I am reading "Linear Algebra Done Right 3rd Edition" by Sheldon Axler.
The following proposition is in this book:
3.59 Dimension shows whether vector spaces are isomorphic
Two finite-dimensional vector spaces over $\mathbb{F}$ are isomorphic if and only if they have the same dimension.
The author proved if two finite-dimensional vector spaces over $\mathbb{F}$ are isomorphic, then they have the same dimension.
Two isomorphic vector spaces have the same algebraic structure.
Do we really need to prove if two finite-dimensional vector spaces over $\mathbb{F}$ are isomorphic, then they have the same dimension?
If we consider two vector spaces $U$ and $V$ are the same vector space (we consider two canonically isomorphic vector spaces are the same vector space), then any property that holds for $U$ also must hold for $V$ because $U=V$.

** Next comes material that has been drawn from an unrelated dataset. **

First-principles data

CAM-B3LYP predicts that Cs₂ThI₆ (space group P3̄m1) has a calculated largest energy gap near the Fermi level of 6.898 eV and a calculated HOMO-LUMO energy gap ΔEHL of 6.898 eV. HSE06 hybrid DFT gives Se substituting for Ti in cubic TiS2 (space group Fd-3m) (1 in 16) (remark: doubtful: this method may have relaxed the cell to another structure than the given one) a calculated largest energy gap near the Fermi level of 0.716 eV and a calculated HOMO-LUMO energy gap ΔEHL of 0.716 eV. When undoped TiS2 (P-3m1) is measured, the band gap is 0.2 eV (approximate, degenerate semiconductor).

If we consider two vector spaces $U$ and $V$ are not the same vector space, but they are isomorphic, then I think any algebraic property that holds for $U$ also holds for $V$ because $U$ and $V$ have the same algebraic structure.
When we can declare that we consider $U$ and $V$ are the same vector space, then we don't need to prove that any property that holds for $U$ also holds for $V$.
But when we don't consider $U$ and $V$ are the same vector space, but they are isomorphic, then do we need to prove that any algebraic property that holds for $U$ also holds for $V$?
Best Answer
Like you my instinct was that this was very obvious and that a proof was scarcely necessary.
However, on reflection, perhaps something does need to be said. I would interpret "have the same algebraic structure" to mean that there is a bijection between the elements of the underlying sets which preserves the algebraic operations, in this case the $0$ element, the addition $+$, the negation$-$, and the scalar multiplications $\lambda\cdot$. There's no mention of "basis" here, I am not sure that it is part of the "algebraic structure" strictly understood. So I'd maybe feel obliged to prove that the bijection carries bases to bases - but it's very obvious.